Working with the fine technical people Microsoft it appears that most application compatibility issues will stem from the following issues;

1. Driver incompatibility (Display, Printer peripheral devices)
2. Legacy 16-bit Memory Issues
3. Networking Restrictions
4. Security Restrictions

If you are using specific drivers for DVD writers or relying on TWAIN drivers for your Scanner, you will probably have to get an upgrade from the software vendor. And if you are still dependant on the really old 16-bit applications (poor you) there is a solution for you - it's called SoftGrid but more on that topic later. Network restrictions will cause some applications to behave in unexpected ways, but my belief is that this will be quite a rare occurrence.

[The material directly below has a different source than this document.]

According to r2SCAN on HSE06 geometries, a silicon monovacancy next to an oxygen atom occupying a carbon lattice site in 3C-carborundum (3C polytype, charge -1, spin 1/2, about Cs symmetry, nucleus: C with 3 Si at 1.83 Å, with the most spin) (remark: in a test radical the isotropic part was over 25% off the all-electron value) has an isotropic HFCC for ¹³C of 170 MHz and a dipolar ¹³C hyperfine coupling constant T (A∥ = a_iso + 2T) of 57.5 MHz.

Security restrictions under Vista are very similar to those imposed on Windows XP Service Pack 2 (SP2) and will be the root cause of most failed installations and expected behaviors. Which, is great news for us application packagers, deployment engineers, and sysadmins. It means that for the most part, Microsoft has provided (or allowed) work-arounds through Shims (through the Application Compatibility toolkit), registry configurations or through the create of manifest security files.

And, this follows the approach of ChangeBASE on application Compatibility. My feeling is that if we can report on an application compatibility issue; we should be able to fix it - meaning to get that application successfully deployed to the target platform (server or desktop) and get the desired functionality user standard user privileges. Quite a challenge, eh?